Friday, July 6, 2012

The EU summit euphoria drowned by European bureaucracy

As discussed last week, the market "euphoria" associated with the outcome of the EU summit was premature. Once the practical realities of what was actually accomplished sunk in, a great deal of the risk asset rally was reversed.



Even the relatively simple agreement to hand over Eurozone-wide bank regulation to the ECB turns out to be not so simple.
WSJ: - Some officials in the European Commission—the EU executive that will be an important architect of the plan—and some national banking authorities, have their doubts about concentrating this power in the ECB, said Mujtaba Rahman, an analyst with Eurasia Group in New York. Even ECB officials don't have a common position on whether bank supervision is an appropriate role for the central bank.
The effort of recapitalizing Spain's banks has been stalled because no central mechanism currently exists to perform such a recapitalization. The ESM was designed to provide lending to governments, not make equity investments in banks.

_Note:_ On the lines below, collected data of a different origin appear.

Machine-learning estimates for possibly hypothetical materials:

ML-r2SCAN with HSE06's shift gives Ta–Hf–O glass (22.2 at.% Ta, 7.4 at.% Hf and 70.4 at.% O) (remark: a learned potential made the glass; this method failed a lab check) a predicted optical band gap Eg from the Tauc plot of 4.7 eV.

Estimates, from a fitted model

Table. ML-estimated average volume per atom [Å³].
Ba6Ce3Br19 = 33.7
ErCu0.07Ag0.93Sb = 23.6
K4TcNO4 = 18.91
Na0.8Li3.57Hf0.24Ga0.89S4 = 18.47
La2SiTeO4 = 16.82
Ba2Si4Pd5 = 19.69
Na12Li3In5As10 = 23.6
HoRh5 = 16.33
Eu10Ge3Pt7 = 25.3
FeP3.8S0.2C4O10 = 15.47
AlMgGa = 18.60
PH3C9Br2NO2 = 14.22
triclinic K2Cd3As4O14 (#2) = 14.63
NiC2Mo2 = 10.60
RbPb2F5 = 18.24
Zn0.95Cu0.05O = 11.88
Al6H3BrO10 = 10.20
Ba0.51Sr0.49TiGeO5 = 13.33
P2H18IrC6F4 = 9.83
BaSi0.02B3.98 = 12.53
cubic NaCa4(BN2)3 (#229) = 13.51
Eu2W3H2S2O17 = 12.67
CsLa2Br7 = 34.4
TbPIr = 17.93
NiRh6As4 = 14.19
Cd3H2SiSO8 = 11.69
Bi8Cu2O21 = 13.07
Cs3NaZn2H8 = 19.41
CoPO3 = 11.21
CsSnN = 27.4
AsK5O = 30.9
RbLaCr2O8 = 15.65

Estimates, from a fitted model

# ML-estimated static dielectric constant; ML-estimated enthalpy of formation from the elements [eV per atom]
Sr3Dy2Cl2O5 | 15 -3.4
ordered K0.25Na0.75AlGeO4 (P63) | 6.6 -2.6
BaPr2Se4 | 17 -2.2
TlInF4 | 18 -2.4
La2Zr2GeO9 (C2/m) | 21 -3.5
TbYO3 | 18 -3.9
Ba0.83Ca0.17ZrO3 | 53 -3.7
MgTi2PbO6 | 60 -2.9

Learned estimates of DFT results for possibly hypothetical materials

a Ba1 Cd2 Fe1 H8(1 -1 0) slab (P1) (from the bulk band edges) was studied in ML-DFT (r2SCAN), where its ionization potential (IP) equals 4.2 eV.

Approximate values from a learned model:

When the tetragonal LiAuO(110) surface (space group I4/mmm) is calculated with ML-DFT (r2SCAN), the ionization potential (IP) is 4.7 eV.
amorphous Hf64La29Ti7 oxide by ML-r²SCAN (remark: a learned potential made the glass) → static dielectric constant 21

Predictions of a model fitted to DFT.

Task: estimate the ML-DFT (r2SCAN) result for tetragonal Bi2 O4 Sr1 [I4₁] (remark: without LO-TO splitting).
Answer: top zone-centre optical mode 590 cm⁻¹

Q: What does ML-DFT (r2SCAN) give for tetragonal Au2 Na1 O4 [I4₁/a]?
A: The predicted bandgap is 0.00 eV.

ML-r2SCAN+U predicts that Ag$_{4}$Ni$_{3}$Y$_{3}$Rb$_{2}$F$_{21}$ (P2$_{1}$, #4) has a hole effective mass of 20.6 m₀. ML-r2SCAN+U gives CrGaInF$_{6}$ (C2, #5) a hole effective mass of 27.6 m₀. ML-r2SCAN+rVV10 predicts that SnMgRb$_{2}$Cl$_{6}$ (Fm-3m, #225) has a hole effective mass of 1.18 m₀. ML-DFT-r2SCAN gives Nb$_{2}$TiMg$_{2}$K$_{3}$F$_{20}$ (Cmm2, #35) a hole effective mass of 48 m₀. ML-r2SCAN+U predicts that U$_{3}$Rb$_{4}$O$_{10}$ (Cmmm, #65) has a hole effective mass of 29.8 m₀. ML-r2SCAN+rVV10 gives ZrMg$_{4}$S$_{6}$ (Cc, #9) a hole effective mass of 1.31 m₀. ML-r2SCAN+rVV10 predicts that Mg2CdCuAg3TeS4 (Cmc21) has a hole effective mass of 0.89 m₀. ML-r2SCAN+U gives FeYTeO$_{6}$ (P-31c, #163) a hole effective mass of 9.0 m₀. ML-DFT-r2SCAN predicts that Fe$_{8}$Ba$_{3}$SeS$_{16}$ (P2$_{1}$/c, #14) has a hole effective mass of 6.5 m₀. ML-DFT-r2SCAN predicts that BiSr$_{4}$O$_{7}$ (P2$_{1}$/m, #11) has a hole effective mass of 5.6 m₀. ML-r2SCAN+rVV10 gives BrC$_{3}$NS$_{2}$Cl$_{5}$ (P-1, #2) a hole effective mass of 6.1 m₀. ML-r2SCAN+rVV10 predicts that Ga$_{8}$Cd$_{7}$MgP$_{8}$S$_{8}$ (P1, #1) has a hole effective mass of 0.65 m₀. ML-r2SCAN+rVV10 gives Ba$_{4}$TeO$_{3}$ (Cm, #8) a hole effective mass of 1.19 m₀. ML-r2SCAN+rVV10 predicts that Pb$_{2}$Cu$_{10}$O$_{16}$Se$_{4}$Cl$_{7}$ (Cm, #8) has a hole effective mass of 4.7 m₀. ML-r2SCAN+U predicts that BaNi$_{3}$As$_{4}$O$_{14}$ (P2$_{1}$/c, #14) has a hole effective mass of 16.2 m₀. ML-DFT-r2SCAN gives Cs$_{15}$Fr$_{5}$H$_{4}$F$_{16}$ (P2$_{1}$, #4) a hole effective mass of 6.3 m₀. ML-r2SCAN+rVV10 gives Sn$_{3}$K$_{6}$As$_{5}$ (Pmmn, #59) a hole effective mass of 1.75 m₀. ML-r2SCAN+U predicts that InCr(BO3)2 (P-1) has a hole effective mass of 4.6 m₀. ML-r2SCAN+U predicts that KFeHTlP2O9 (P-1) has a hole effective mass of 6.3 m₀. ML-DFT-r2SCAN predicts that Mn$_{3}$Er$_{3}$SbSi$_{2}$O$_{14}$ (P321, #150) has a hole effective mass of 11.1 m₀. ML-DFT-r2SCAN predicts that W$_{4}$TiNa$_{4}$O$_{16}$ (I4$_{1}$/a, #88) has a hole effective mass of 12.4 m₀. ML-DFT-r2SCAN predicts that Na$_{6}$Mg$_{2}$C$_{4}$O$_{16}$Se (Fd-3, #203) has a hole effective mass of 26.7 m₀. ML-r2SCAN+U predicts that Cu$_{5}$V$_{2}$Ti$_{2}$S$_{4}$O$_{26}$ (Amm2, #38) has a hole effective mass of 6.5 m₀. ML-DFT-r2SCAN gives Ca3ZnO4 (P-43m) a hole effective mass of 3.8 m₀.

Output of a DFT surrogate (not simulated directly).

BaIn2Se4 (I-4) / ML-r2SCAN+rVV10 and r2SCAN / largest longitudinal e 0.27 C/m²
Ir5As (Cmmm) / ML-r²SCAN / interband ε2 (1.25 eV) 51.2
ZrFeBi (F-43m), (100) surface, from the bulk band edges / ML-r²SCAN / electron affinity 3.25 eV
K2Sb3 (Fmmm) / ML-r²SCAN / r2SCAN gap without the coupling 0.27 eV
MgZnTe3 (P21/m) / ML-r2SCAN+rVV10 / rms Fermi velocity 4.05 ×10⁵ m/s
Ta11H8Br3O7Re (P-1) / ML-r2SCAN+rVV10 shifted to the HSE06 gap / efficiency of an ideal solar cell 0.5 μm thick by direct absorption 18.5 %
Ru2Rh3 (C2/m) / ML-r²SCAN / elastic constant (C11) 550 GPa
Ni2MoZr (Fm-3m) / ML-r²SCAN / largest atomic moment 0.72 μB
Bi2Gd2Al2O9 (Pbam) / ML-r²SCAN / vibrational free energy (600 K) -56 meV/atom
SnTi8O16 (P1) / ML-r2SCAN+U / longitudinal sound speed 7.58 km/s
Fe2IrO5 (C2/c) / ML-r²SCAN / magnetisation 0.004 T
Se7H14NNaO9As2 (P-1) / ML-HSE06 / predicted least direct gap 2.90 eV
BaRaGe2O4 (R-3m) / ML-r2SCAN+rVV10 / cohesive energy 5.10 eV/atom
Sr2MnAs2 (Cmc21) / ML-r2SCAN+rVV10 / hydrostatic bulk modulus 45 GPa
CaTiZn3Ga3N7 (P-1) / ML-r2SCAN, of the electrons alone, at long wavelengths / birefringence 0.089
Ca2Nb2CoSiO10 (Fm-3m) / ML-r2SCAN+U / ionic permittivity 26.9
Ga(010) on Hf-ended SrHfO3(010) (orthorhombic perovskite structure) / ML-r2SCAN+rVV10 (remark: this method failed a lab check) / contact angle 103 degrees
Li2Hf3AgBi3S12 (P21/c) / ML-r²SCAN / vibrational free energy (600 K) -156 meV/atom
MgSi2Ni4AgAu2 (P4/mmm) / ML-r²SCAN / permittivity at 633 nm (ε1) -5.0
La2RhPt3P4 (P-4m2) / ML-r²SCAN / colour CIELAB (L*) 72.4
Mg5As3F (I4/mcm) / ML-r²SCAN / strongest infrared line 260 cm-1
Cs2NaIr2Br9 (Cc) / ML-r2SCAN shifted to the HSE06 gap+SOC / onset of direct absorption at 1 per μm 2.54 eV
rhombohedral Ni3S2(21-31) on a tetragonal AgAlTe2(103) substrate / ML-r2SCAN+rVV10 / interface dipole -0.23 eV
InGa2P3 (Cc), (010) surface / ML-r²SCAN / predicted gap at face 1.39 eV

Plus the ESM is not even fully set up yet.
WSJ: - The trickiest questions surround the plan to directly recapitalize banks. The issue is how to convert a fund created by governments to provide loans to other governments into one that may also provide equity finance for banks. One idea officials say was discussed at the summit—the possibility of quickly creating a special entity to stand between the bailout funds and the banks that would absorb losses on the investment—was dismissed as being unacceptable to Germany and others.
And all that talk about the ESM being empowered to buy sovereign bonds in the secondary market was, well, just big talk. Not only would a nation need to apply for this "bailout" buying program and not only would Germany be able to overrule this action, but now the ECB will need to give its approval as well. This is European bureaucracy at its best.
Bloomberg: - The European Central Bank will need to recommend that that the euro region’s rescue fund buys a country’s bonds before securities can be purchased, European Union Economic and Monetary Affairs Commissioner Olli Rehn told the newspaper Corriere della Sera.

Once a country requests that the fund buys its bonds to try to bring down borrowing costs, granting permission “will depend on the analysis of the recommendations of the ECB and other conditions,” Rehn told the Italian newspaper in an interview.